Factorial

The factorial is an important function in combinatorics and analysis, used to determine the number of ways to arrange objects.

Since $n!$ is the product of all positive integers not exceeding $n$ , it is clear that it is divisible by all primes $p\le n$ , and not divisible by any prime $p>n$ . But what is the power of a prime $p\le n$ in the prime factorization of $n!$ ? We can find it as the sum of powers of $p$ in all the factors $1,2,\dots, n$ ; but rather than counting the power of $p$ in each factor, we shall count the number of factors divisible by a given power of $p$ . Among the numbers $1,2,\dots,n$ , exactly $\left\lfloor\frac n{p^k}\right\rfloor$ are divisible by $p^k$ (here $\lfloor\cdot\rfloor$ is the floor function).
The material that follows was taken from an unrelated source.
[-11.56, 0.91, 9.839], [-13.136, -2.73, 9.839], [-10.64, -3.868, 9.839], [-14.056, 2.048, 9.839], [-0.92, 4.778, 9.839], [-2.496, 1.138, 9.839], [0.0, 0.0, 9.839], [-3.415, 5.916, 9.839], [-4.992, 2.275, 9.839], [-5.911, 7.053, 9.839], [-4.532, -0.114, 8.366], [-5.452, 4.664, 8.366], [-7.028, 1.024, 8.366], [-7.947, 5.802, 8.366], [-9.524, 2.162, 8.366], [-11.1, -1.479, 8.366], [-8.604, -2.616, 8.366], [-12.02, 3.299, 8.366], [-13.596, -0.341, 8.366], [-0.46, 2.389, 8.366], [-12.676, -5.119, 8.366], [-1.379, 7.167, 8.366], [-2.956, 3.527, 8.366], [-3.875, 8.305, 8.366], [-2.496, 1.138, 7.0], [-3.415, 5.916, 7.0], [-4.992, 2.275, 7.0], [-5.911, 7.053, 7.0], [-7.488, 3.413, 7.0], [-9.064, -0.228, 7.0], [-6.568, -1.365, 7.0], [-9.984, 4.55, 7.0], [-11.56, 0.91, 7.0], [-13.136, -2.73, 7.0], [-10.64, -3.868, 7.0], [-14.056, 2.048, 7.0], [-0.92, 4.778, 7.0], [0.0, 0.0, 7.0]]}, "structure_after_dft": {"cell_A": [[-1.839, 9.556, 0.0], [-14.712, -6.371, 0.0], [0.0, 0.0, 27.938]], "symbols": ["Zr", "S", "S", "Zr", "S", "S", "Zr", "S", "S", "Zr", "S", "S", "Zr", "S", "S", "Zr", "S", "S", "Zr", "S", "S", "Zr", "S", "S", "Zr", "S", "S", "Zr", "S", "S", "Zr", "S", "S", "Zr", "S", "S", "Zr", "S", "S", "Al", "Al", "Al", "Al", "Al", "Al", "Al", "Al", "Al", "Al", "Al", "Al", "Al", "Al", "Al", "Al", "Al", "Al", "Al", "Al", "Al", "Al", "Al", "Al", "Al", "Al", "Al", "Al", "Al", "Al", "Al", "Al", "Al", "Al", "Al", "Al", "Al", "Al", "Al", "Al", "Al", "Al", "Al", "Al", "Al", "Al", "Al", "Al", "Al", "Al", "Al", "Al", "Al", "Al", "Al", "Al", "Al", "Al", "Al", "Al", "Al", "Al", "Al", "Al", "Al", "Al", "Al", "Al", "Al", "Al", "Al", "Al", "Al", "Al", "Al", "Al", "Al", "Al", "Al", "Al", "Al", "Al", "Al", "Al", "Al", "Al", "Al", "Al", "Al", "Al", "Al", "Al", "Al", "Al", "Al", "Al", "Al", "Al"], "positions_A": [[-28.275, -1.588, 19.505], [-28.236, 0.524, 20.919], [-26.48, -0.536, 17.938], [-30.081, 1.578, 19.505], [-30.074, 3.698, 20.927], [-28.271, 2.706, 17.923], [-24.557, -1.609, 19.46], [-24.586, 0.537, 20.839], [-22.73, -0.575, 17.925], [-26.45, 1.627, 19.458], [-26.39, 3.727, 20.896], [-24.638, 2.65, 17.87], [-28.246, 4.786, 19.509], [-28.244, 6.918, 20.9], [-26.448, 5.849, 17.927], [-22.707, 1.538, 19.423], [-22.764, 3.677, 20.817], [-20.854, 2.565, 17.922], [-24.6, 4.787, 19.397], [-24.558, 6.888, 20.858], [-22.691, 5.798, 17.851], [-19.041, 1.537, 19.444], [-19.04, 3.656, 20.892], [-17.148, 2.627, 17.938], [-20.866, 4.682, 19.456], [-20.91, 6.831, 20.838], [-19.01, 5.701, 17.913], [-22.731, 7.924, 19.394], [-22.733, 10.041, 20.852], [-20.806, 8.975, 17.907], [-15.371, 1.542, 19.512], [-15.367, 3.662, 20.923], [-13.574, 2.613, 17.962], [-17.192, 4.727, 19.491], [-17.191, 6.853, 20.917], [-15.351, 5.855, 17.938], [-19.022, 7.87, 19.485], [-19.06, 10.002, 20.883], [-17.208, 8.93, 17.94], [-0.055, -0.012, 15.61], [-0.918, 4.877, 15.631], [-2.529, 1.299, 15.627], [-3.49, 5.944, 15.582], [-5.054, 2.321, 15.539], [-6.541, -1.369, 15.428], [-5.953, 7.118, 15.446], [-7.506, 3.406, 15.438], [-9.001, -0.274, 15.562], [-10.576, -3.891, 15.603], [-9.946, 4.467, 15.484], [-11.54, 0.76, 15.641], [-13.156, -2.82, 15.629], [-14.019, 2.075, 15.629], [-12.669, -5.135, 14.233], [-13.59, -0.357, 14.237], [-0.471, 2.4, 14.227], [-1.381, 7.196, 14.235], [-2.958, 3.591, 14.212], [-4.51, -0.037, 14.183], [-3.885, 8.339, 14.214], [-5.464, 4.676, 14.186], [-7.032, 1.022, 14.176], [-8.6, -2.636, 14.202], [-7.953, 5.797, 14.125], [-9.544, 2.086, 14.179], [-11.094, -1.532, 14.214], [-12.015, 3.257, 14.233], [-10.64, -3.868, 12.669], [-11.56, 0.91, 12.669], [-13.136, -2.73, 12.669], [-14.056, 2.048, 12.669], [-0.92, 4.778, 12.669], [-2.496, 1.138, 12.669], [0.0, 0.0, 12.669], [-3.415, 5.916, 12.669], [-4.992, 2.275, 12.669], [-6.568, -1.365, 12.669], [-5.911, 7.053, 12.669], [-7.488, 3.413, 12.669], [-9.064, -0.228, 12.669], [-9.984, 4.55, 12.669], [-8.604, -2.616, 11.259], [-9.524, 2.162, 11.259], [-11.1, -1.479, 11.259], [-12.02, 3.299, 11.259], [-13.596, -0.341, 11.259], [-0.46, 2.389, 11.259], [-12.676, -5.119, 11.259], [-1.379, 7.167, 11.259], [-2.956, 3.527, 11.259], [-4.532, -0.114, 11.259], [-3.875, 8.305, 11.259], [-5.452, 4.664, 11.259], [-7.028, 1.024, 11.259], [-7.947, 5.802, 11.259], [-6.568, -1.365, 9.857], [-7.488, 3.413, 9.857], [-9.064, -0.228, 9.857], [-9.984, 4.55, 9.857], [-11.56, 0.91, 9.857], [-13.136, -2.73, 9.857], [-10.64, -3.868, 9.857], [-14.056, 2.048, 9.857], [-0.92, 4.778, 9.857], [-2.496, 1.138, 9.857], [0.0, 0.0, 9.857], [-3.415, 5.916, 9.857], [-4.992, 2.275, 9.857], [-5.911, 7.053, 9.857], [-4.532, -0.114, 8.377], [-5.452, 4.664, 8.377], [-7.028, 1.024, 8.377], [-7.947, 5.802, 8.377], [-9.524, 2.162, 8.377], [-11.1, -1.479, 8.377], [-8.604, -2.616, 8.377], [-12.02, 3.299, 8.377], [-13.596, -0.341, 8.377], [-0.46, 2.389, 8.377], [-12.676, -5.119, 8.377], [-1.379, 7.167, 8.377], [-2.956, 3.527, 8.377], [-3.875, 8.305, 8.377], [-2.496, 1.138, 7.019], [-3.415, 5.916, 7.019], [-4.992, 2.275, 7.019], [-5.911, 7.053, 7.019], [-7.488, 3.413, 7.019], [-9.064, -0.228, 7.019], [-6.568, -1.365, 7.019], [-9.984, 4.55, 7.019], [-11.56, 0.91, 7.019], [-13.136, -2.73, 7.019], [-10.64, -3.868, 7.019], [-14.056, 2.048, 7.019], [-0.92, 4.778, 7.019], [0.0, 0.0, 7.019]]}}], "notes_on_the_results": {"known_limit": "For monolayer ZrS₂ on Al(110), the barriers depend on where in the sheet its HSE06 edges are lined up. If r²SCAN+rVV10's potential is read at the face that is away from the contact, in place of the innermost atoms, the electron barrier is about 0.24 eV lower, and the hole barrier as much higher, which is 12% of the sheet's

The ones divisible by $p$ give one power of $p$ . The ones divisible by $p^2$ give another power of $p$ . Those divisible by $p^3$ give yet another power of $p$ . Continuing in this manner gives

$\left\lfloor\frac n{p}\right\rfloor+ \left\lfloor\frac n{p^2}\right\rfloor+ \left\lfloor\frac n{p^3}\right\rfloor+\dots$

for the power of $p$ in the prime factorization of $n!$ . The series is formally infinite, but the terms become $0$ pretty fast. For example, the power of $7$ in $100!$ is just $\left\lfloor\frac {100}{7}\right\rfloor+ \left\lfloor\frac {100}{49}\right\rfloor=14+2=16$ ( $7^3=343$ is already greater than $100$ ).